### Document extract

= Beginning of Section =

Re: [PATCH v2] x86/mce: Add Skylake quirk for patrol scrub reported errors

From: Luck, Tony
Date: Fri Sep 25 2020 - 20:02:33 EST


On Fri, Sep 25, 2020 at 09:19:12PM +0200, Borislav Petkov wrote:
> And after staring at this a bit, it looks like all it wants to do is to
> adjust the severity. And we have a severity grading mechanism. So let's
> see how ugly it would become if we extended it to check that too.
>
> So how's that below instead?

In some ways that's pretty neat. But it would still be ugly if we need
to extend it further for other issues. Especially if they don't have such
a simple rule to adjust the severity.

> It builds here, I haven't even thought about testing it and I might've
> missed out on some aspects but tbh this looks much better to me. Because
> it is not bolted on the handling path but integral part of it.
>
> Thoughts?

= End of Section =

### Exercise details
List every contraction written with an apostrophe in the email about the Skylake quirk for patrol scrub reported errors, following the order in which they appear.

### Data excerpts
= Beginning of Section =

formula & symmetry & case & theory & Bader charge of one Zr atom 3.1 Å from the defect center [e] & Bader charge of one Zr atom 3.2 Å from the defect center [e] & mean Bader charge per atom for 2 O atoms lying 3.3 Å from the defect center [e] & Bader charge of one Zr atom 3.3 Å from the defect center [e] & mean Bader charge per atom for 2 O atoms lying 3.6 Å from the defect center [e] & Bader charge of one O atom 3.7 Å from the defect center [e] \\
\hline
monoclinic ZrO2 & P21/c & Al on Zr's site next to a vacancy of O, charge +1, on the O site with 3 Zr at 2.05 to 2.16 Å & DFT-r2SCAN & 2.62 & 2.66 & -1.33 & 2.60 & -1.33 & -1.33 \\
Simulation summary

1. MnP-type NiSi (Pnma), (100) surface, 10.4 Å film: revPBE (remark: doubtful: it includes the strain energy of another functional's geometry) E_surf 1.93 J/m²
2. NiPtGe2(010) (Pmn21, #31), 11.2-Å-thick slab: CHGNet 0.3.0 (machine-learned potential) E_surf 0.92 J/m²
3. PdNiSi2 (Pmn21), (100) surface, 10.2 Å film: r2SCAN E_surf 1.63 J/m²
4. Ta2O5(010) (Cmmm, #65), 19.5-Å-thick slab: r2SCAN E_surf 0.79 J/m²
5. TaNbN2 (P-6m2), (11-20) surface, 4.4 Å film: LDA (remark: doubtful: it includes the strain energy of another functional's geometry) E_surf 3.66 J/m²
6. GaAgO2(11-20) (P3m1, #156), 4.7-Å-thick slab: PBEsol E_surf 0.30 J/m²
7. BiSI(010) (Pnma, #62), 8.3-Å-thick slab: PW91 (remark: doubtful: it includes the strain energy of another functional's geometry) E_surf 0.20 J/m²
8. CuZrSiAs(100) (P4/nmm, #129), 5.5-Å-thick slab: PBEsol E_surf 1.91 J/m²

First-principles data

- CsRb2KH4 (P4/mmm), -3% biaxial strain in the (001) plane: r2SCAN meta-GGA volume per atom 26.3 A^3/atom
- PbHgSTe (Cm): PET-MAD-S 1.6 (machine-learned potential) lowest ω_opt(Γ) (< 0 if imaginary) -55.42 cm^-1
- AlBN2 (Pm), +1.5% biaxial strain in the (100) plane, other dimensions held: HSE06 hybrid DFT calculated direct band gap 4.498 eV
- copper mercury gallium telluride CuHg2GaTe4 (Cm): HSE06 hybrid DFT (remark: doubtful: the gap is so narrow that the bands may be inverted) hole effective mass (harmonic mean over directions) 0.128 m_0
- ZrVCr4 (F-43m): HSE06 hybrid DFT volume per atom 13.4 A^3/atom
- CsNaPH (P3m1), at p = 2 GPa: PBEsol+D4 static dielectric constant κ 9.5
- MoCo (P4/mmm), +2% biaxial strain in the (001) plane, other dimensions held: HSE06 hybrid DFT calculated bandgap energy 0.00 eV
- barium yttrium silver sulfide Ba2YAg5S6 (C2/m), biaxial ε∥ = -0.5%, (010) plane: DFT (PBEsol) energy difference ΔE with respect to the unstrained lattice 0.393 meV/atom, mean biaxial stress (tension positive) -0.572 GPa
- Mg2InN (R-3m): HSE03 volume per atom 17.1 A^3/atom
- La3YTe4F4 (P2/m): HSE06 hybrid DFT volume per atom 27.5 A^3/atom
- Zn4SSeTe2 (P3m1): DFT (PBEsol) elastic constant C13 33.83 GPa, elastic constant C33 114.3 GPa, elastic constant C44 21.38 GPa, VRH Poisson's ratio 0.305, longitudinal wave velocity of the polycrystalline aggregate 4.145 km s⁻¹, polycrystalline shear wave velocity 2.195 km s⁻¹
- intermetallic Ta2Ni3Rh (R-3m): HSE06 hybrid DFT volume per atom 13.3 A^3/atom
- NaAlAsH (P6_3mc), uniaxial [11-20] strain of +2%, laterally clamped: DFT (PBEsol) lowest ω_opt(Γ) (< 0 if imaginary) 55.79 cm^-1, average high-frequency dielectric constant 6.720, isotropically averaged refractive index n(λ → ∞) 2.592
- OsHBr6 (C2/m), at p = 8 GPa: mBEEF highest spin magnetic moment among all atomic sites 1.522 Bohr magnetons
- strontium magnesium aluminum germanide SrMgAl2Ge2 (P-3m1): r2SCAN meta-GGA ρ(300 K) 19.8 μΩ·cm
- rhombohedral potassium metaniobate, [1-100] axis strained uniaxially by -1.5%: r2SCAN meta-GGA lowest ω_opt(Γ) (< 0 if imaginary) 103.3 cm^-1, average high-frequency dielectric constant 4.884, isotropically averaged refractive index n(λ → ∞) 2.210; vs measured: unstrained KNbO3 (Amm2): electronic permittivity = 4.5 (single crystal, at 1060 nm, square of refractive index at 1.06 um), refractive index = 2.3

= End of Section =
= Beginning of Section =

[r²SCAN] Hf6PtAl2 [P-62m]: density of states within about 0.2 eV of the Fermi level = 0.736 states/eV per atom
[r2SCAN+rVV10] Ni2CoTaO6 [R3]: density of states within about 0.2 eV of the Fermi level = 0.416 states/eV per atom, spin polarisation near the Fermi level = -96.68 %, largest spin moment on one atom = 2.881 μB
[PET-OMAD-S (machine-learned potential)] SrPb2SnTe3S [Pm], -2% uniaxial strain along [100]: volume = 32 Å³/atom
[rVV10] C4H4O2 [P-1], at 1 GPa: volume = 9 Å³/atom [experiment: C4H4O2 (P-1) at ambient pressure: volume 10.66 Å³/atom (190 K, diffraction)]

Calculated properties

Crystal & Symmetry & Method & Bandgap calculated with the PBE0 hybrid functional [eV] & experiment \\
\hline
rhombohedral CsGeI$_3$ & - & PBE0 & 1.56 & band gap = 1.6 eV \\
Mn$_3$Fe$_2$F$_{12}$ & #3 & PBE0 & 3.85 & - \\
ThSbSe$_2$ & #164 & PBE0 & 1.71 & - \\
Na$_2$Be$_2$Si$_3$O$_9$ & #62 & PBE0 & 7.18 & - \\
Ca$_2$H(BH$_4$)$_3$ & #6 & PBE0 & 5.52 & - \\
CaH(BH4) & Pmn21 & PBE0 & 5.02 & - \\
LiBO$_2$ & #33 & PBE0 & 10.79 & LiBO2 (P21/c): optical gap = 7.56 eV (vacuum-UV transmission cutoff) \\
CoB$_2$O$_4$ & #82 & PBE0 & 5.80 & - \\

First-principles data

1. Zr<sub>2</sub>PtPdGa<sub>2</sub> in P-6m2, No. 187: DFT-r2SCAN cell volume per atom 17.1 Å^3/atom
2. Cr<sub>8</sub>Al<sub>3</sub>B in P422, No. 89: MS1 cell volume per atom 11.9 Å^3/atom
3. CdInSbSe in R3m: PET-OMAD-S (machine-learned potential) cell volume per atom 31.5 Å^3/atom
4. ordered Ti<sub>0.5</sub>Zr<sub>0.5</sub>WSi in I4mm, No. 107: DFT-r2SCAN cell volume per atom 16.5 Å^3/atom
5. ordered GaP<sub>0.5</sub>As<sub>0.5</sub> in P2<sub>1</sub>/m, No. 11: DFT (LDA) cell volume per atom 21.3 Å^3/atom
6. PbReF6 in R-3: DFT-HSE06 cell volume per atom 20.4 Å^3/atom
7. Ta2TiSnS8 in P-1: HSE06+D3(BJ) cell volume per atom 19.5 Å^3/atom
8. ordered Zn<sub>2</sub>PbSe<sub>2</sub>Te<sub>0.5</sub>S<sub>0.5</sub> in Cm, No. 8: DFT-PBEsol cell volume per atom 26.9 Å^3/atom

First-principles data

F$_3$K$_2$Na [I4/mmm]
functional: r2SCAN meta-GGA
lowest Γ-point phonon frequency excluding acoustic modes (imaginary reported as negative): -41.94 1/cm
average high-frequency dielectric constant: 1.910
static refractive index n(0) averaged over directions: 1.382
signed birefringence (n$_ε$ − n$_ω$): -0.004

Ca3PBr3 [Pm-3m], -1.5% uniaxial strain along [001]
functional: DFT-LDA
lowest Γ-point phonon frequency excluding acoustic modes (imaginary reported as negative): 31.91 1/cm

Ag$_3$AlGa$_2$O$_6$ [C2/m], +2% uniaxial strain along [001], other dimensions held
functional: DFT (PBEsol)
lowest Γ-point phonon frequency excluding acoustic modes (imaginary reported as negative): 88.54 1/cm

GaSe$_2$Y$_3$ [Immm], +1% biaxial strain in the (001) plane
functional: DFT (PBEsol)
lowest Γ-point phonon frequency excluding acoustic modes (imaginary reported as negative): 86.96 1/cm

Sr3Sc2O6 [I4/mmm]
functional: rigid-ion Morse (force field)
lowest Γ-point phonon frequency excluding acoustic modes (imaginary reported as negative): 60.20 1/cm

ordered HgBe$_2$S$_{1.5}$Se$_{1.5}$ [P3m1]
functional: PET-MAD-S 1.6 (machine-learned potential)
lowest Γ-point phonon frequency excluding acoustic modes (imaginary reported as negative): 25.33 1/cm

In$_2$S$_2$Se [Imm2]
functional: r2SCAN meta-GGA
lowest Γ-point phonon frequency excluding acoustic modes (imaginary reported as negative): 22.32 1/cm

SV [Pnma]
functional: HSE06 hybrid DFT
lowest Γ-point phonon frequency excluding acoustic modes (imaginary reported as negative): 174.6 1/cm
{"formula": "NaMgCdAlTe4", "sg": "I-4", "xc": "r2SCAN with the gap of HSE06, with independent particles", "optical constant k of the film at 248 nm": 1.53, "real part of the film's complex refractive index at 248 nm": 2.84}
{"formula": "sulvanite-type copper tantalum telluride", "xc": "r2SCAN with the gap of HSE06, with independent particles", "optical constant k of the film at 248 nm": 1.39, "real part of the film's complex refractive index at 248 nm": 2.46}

= End of Section =

### Answer to this task
let's, how's, that's, don't, haven't, might've